Embedding-Based Clustering

Embedding-based clustering segments text by analyzing semantic similarity patterns within the content. This data-driven approach groups related content based on meaning rather than structural features:

Core Mechanism: The document is first split into small units (sentences or paragraphs), which are then embedded into vector space.

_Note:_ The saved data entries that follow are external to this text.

DFT results

compound  space group  case  functional  remark  result
TaWS₃Te  -  Br-for-Te substitution in a sheet, 1 out of 6  r2SCAN meta-GGA  -  density of states N(E) averaged over approximately E_F ± 0.4 eV 0.401 states/eV per atom
CrIr₃  Pm3̄m  Nb-for-Ir substitution, 4.17% Nb-doped  DFT (PBEsol)  -  density of states N(E) averaged over approximately E_F ± 0.4 eV 0.801 states/eV per atom; spin polarisation of the electronic states near the Fermi level 30.85 %; M_tot per cell 9.326 μB; highest spin moment of any atom 1.619 μB
Ti₁₀Si₇  P3̄1m  neutral O at an interstitial site, supercell size: 34 atoms  DFT (PBEsol)  -  density of states N(E) averaged over approximately E_F ± 0.4 eV 0.621 states/eV per atom
Sc4RhNi2Zn  R-3m  Ga substituting for Zn, 1 in 4  DFT (PBEsol)  -  density of states N(E) averaged over approximately E_F ± 0.4 eV 0.673 states/eV per atom
Sc4Pt2PdCu  R-3m  -  mBEEF  -  density of states N(E) averaged over approximately E_F ± 0.4 eV 0.576 states/eV per atom
HfZrNb₂Sn₂  I4mm  -  HSE06 hybrid DFT  -  density of states N(E) averaged over approximately E_F ± 0.4 eV 0.441 states/eV per atom
Y6AgAuZn4  I4/mmm  -  DFT-LDA  -  density of states N(E) averaged over approximately E_F ± 0.4 eV 0.806 states/eV per atom; energy of mixing ΔE_mix (reference states: Y₃AgZn₂ and Y₃AuZn₂, both in space group P4/mmm) -1.516 meV per atom
Sr₂Mg₆Sn₃  P31m  neutral Mg-on-Sn antisite, supercell size: 33 atoms  HSE06 hybrid DFT  -  density of states N(E) averaged over approximately E_F ± 0.4 eV 0.304 states/eV per atom
Ti₃ZnO  Cmcm  neutral Zn vacancy defect, supercell size: 30 atoms  r2SCAN meta-GGA  -  density of states N(E) averaged over approximately E_F ± 0.4 eV 0.717 states/eV per atom
Nb₃Ge₂  P4/mbm  neutral Ge-on-Nb antisite (6-fold site), supercell size: 30 atoms  r2SCAN+rVV10  -  density of states N(E) averaged over approximately E_F ± 0.4 eV 0.480 states/eV per atom
Ti₃Ta₂NbRu₆  I4mm  neutral Ta-on-Ti antisite (site 2 of 3), supercell size: 24 atoms  optPBE-vdW  -  density of states N(E) averaged over approximately E_F ± 0.4 eV 1.207 states/eV per atom
RuCo2CuAl4  R-3m  neutral Cu vacancy, 32-atom cell  optB86b-vdW  -  density of states N(E) averaged over approximately E_F ± 0.4 eV 0.538 states/eV per atom
Zr₃Ti₅PN₇  C222  middle dopant pair  HSE06 hybrid DFT  -  density of states N(E) averaged over approximately E_F ± 0.4 eV 0.374 states/eV per atom
Ta₂Nb₂V₃C₇  R3̄m  -  mBEEF  -  density of states N(E) averaged over approximately E_F ± 0.4 eV 0.459 states/eV per atom
Ru₂IrCo  P6̄m2  Ni-for-Ir substitution, 12.5% Ni-doped  HSE06 hybrid DFT  doubtful: the cells may be in different spin or electronic states, so their differences needn't come from the stated change  density of states N(E) averaged over approximately E_F ± 0.4 eV 0.635 states/eV per atom; spin polarisation of the electronic states near the Fermi level -8.19 %; M_tot per cell 25.41 μB; highest spin moment of any atom 2.368 μB
CrCo₃  Pm3̄m  W-for-Cr substitution, 1 out of 8  MS1  doubtful  density of states N(E) averaged over approximately E_F ± 0.4 eV 0.778 states/eV per atom; spin polarisation of the electronic states near the Fermi level -18.79 %; M_tot per cell 28.79 μB; highest spin moment of any atom 2.285 μB
SrNi₄O₈  R3̄m  N-for-Ni substitution (site 1 of 2), 6.25% N-doped  DFT (PBEsol)  doubtful: the cells may differ in a second way, such as a distortion that only some of them made, so their differences needn't come from the stated change  density of states N(E) averaged over approximately E_F ± 0.4 eV 0.501 states/eV per atom; highest spin moment of any atom 0.761 μB
Ni₃In₂Se₂  R3̄m  Te-for-Se substitution, 1 out of 8  SG4  -  density of states N(E) averaged over approximately E_F ± 0.4 eV 0.500 states/eV per atom
A15 V₃Al  -  Re-for-Al substitution, 25% Re-doped  HSE06 hybrid DFT  -  density of states N(E) averaged over approximately E_F ± 0.4 eV 0.836 states/eV per atom
Pd₂Si  P31m  Sb-for-Si substitution (site 2 of 2), 1 out of 9  DFT (PBEsol)  -  density of states N(E) averaged over approximately E_F ± 0.4 eV 0.188 states/eV per atom
GaSbSe₂Te  P3m1  -  DFT-LDA  -  density of states N(E) averaged over approximately E_F ± 0.4 eV 0.185 states/eV per atom
Y₃O  P6₃22  -  MS-B86bl  -  density of states N(E) averaged over approximately E_F ± 0.4 eV 1.131 states/eV per atom
γ′-TaCo₃  -  -  DFT-LDA  -  density of states N(E) averaged over approximately E_F ± 0.4 eV 1.165 states/eV per atom
La4Te7  Cmm2  Se substituting for Te (5-fold site), 1 in 21  HISS  -  density of states N(E) averaged over approximately E_F ± 0.4 eV 0.122 states/eV per atom
NiBi₂  Pa3̄  -  r2SCAN+SOC  -  density of states N(E) averaged over approximately E_F ± 0.4 eV 0.522 states/eV per atom
Hf₂CSe  R3m  Sn-for-Hf substitution (site 1 of 2), 1 out of 14  DFT (PBEsol)  -  density of states N(E) averaged over approximately E_F ± 0.4 eV 0.216 states/eV per atom
Ta4Nb2C3  P3m1  P substituting for C (site 1 of 3), 1 in 12  r2SCAN+SOC  -  density of states N(E) averaged over approximately E_F ± 0.4 eV 0.314 states/eV per atom
Rb₂OsF₆  Fm3̄m  neutral F interstitial, supercell size: 36 atoms  OFR2  -  density of states N(E) averaged over approximately E_F ± 0.4 eV 0.365 states/eV per atom; spin polarisation of the electronic states near the Fermi level -85.12 %; M_tot per cell 7 μB; highest spin moment of any atom 1.686 μB
Ba₂SrSn₂Sb₄  C2/m  Si-for-Sb substitution (7-fold site), 1 out of 16  DFT (PBEsol)  -  density of states N(E) averaged over approximately E_F ± 0.4 eV 0.342 states/eV per atom
MoRu₄Ni₃  Pmm2  Mn-for-Ru substitution (next to 4 Mo, 4 Ni and 4 Ru), 1 out of 16  DFT (PBEsol)  -  density of states N(E) averaged over approximately E_F ± 0.4 eV 1.177 states/eV per atom; spin polarisation of the electronic states near the Fermi level 1.16 %; M_tot per cell 0.957 μB; highest spin moment of any atom 1.262 μB
CaScPt₂Ga₂  P3̄m1  -  TM  -  density of states N(E) averaged over approximately E_F ± 0.4 eV 0.583 states/eV per atom
WRuNi₂  I4̄m2  Au-for-Ru substitution, 1 out of 8  vdW-DF2  -  density of states N(E) averaged over approximately E_F ± 0.4 eV 0.901 states/eV per atom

Clustering algorithms identify groups of semantically similar segments, which are combined to form coherent chunks up to a maximum size.

Advantages:

  • Semantic Coherence: Groups content based on meaning rather than structural boundaries
  • Adaptive to Content: Naturally identifies topic clusters regardless of formatting
  • Conceptual Organization: Creates chunks that align with actual information relationships

Disadvantages:

  • Computational Intensity: Requires embedding generation and clustering algorithms
  • Parameter Sensitivity: Results depend heavily on clustering parameters and embedding quality
  • Unpredictable Chunk Sizes: May create imbalanced chunks based on topic distribution
from langchain_community.embeddings import HuggingFaceEmbeddings
from sklearn.cluster import AgglomerativeClustering
import numpy as np

def embedding_based_chunking(document, max_chunk_size=1000):
    # Split into initial small units (e.g., sentences)
    sentences = document.split('. ')
    sentences = [s + '.' for s in sentences if s]
    
    # Generate embeddings
    embeddings = HuggingFaceEmbeddings()
    vectors = embeddings.embed_documents(sentences)
    
    # Cluster similar sentences
    clustering = AgglomerativeClustering(n_clusters=None, distance_threshold=0.3)
    clusters = clustering.fit_predict(np.array(vectors))
    
    # Group sentences by cluster while respecting max size
    chunks = []
    current_chunk = []
    current_size = 0
    
    for cluster_id in range(max(clusters) + 1):
        cluster_sentences = [sentences[i] for i in range(len(sentences)) if clusters[i] == cluster_id]
        cluster_text = ' '.join(cluster_sentences)
        
        if len(cluster_text) + current_size <= max_chunk_size:
            current_chunk.append(cluster_text)
            current_size += len(cluster_text)
        else:
            chunks.append(' '.join(current_chunk))
            current_chunk = [cluster_text]
            current_size = len(cluster_text)
    
    if current_chunk:
        chunks.append(' '.join(current_chunk))
    
    return chunks

Best Use Cases: Embedding-based clustering excels for documents with diverse topics, research papers covering multiple concepts, and content where semantic relationships aren't clearly indicated by structure. It's particularly valuable for knowledge bases, encyclopedic content, and technical documentation where information relationships are complex.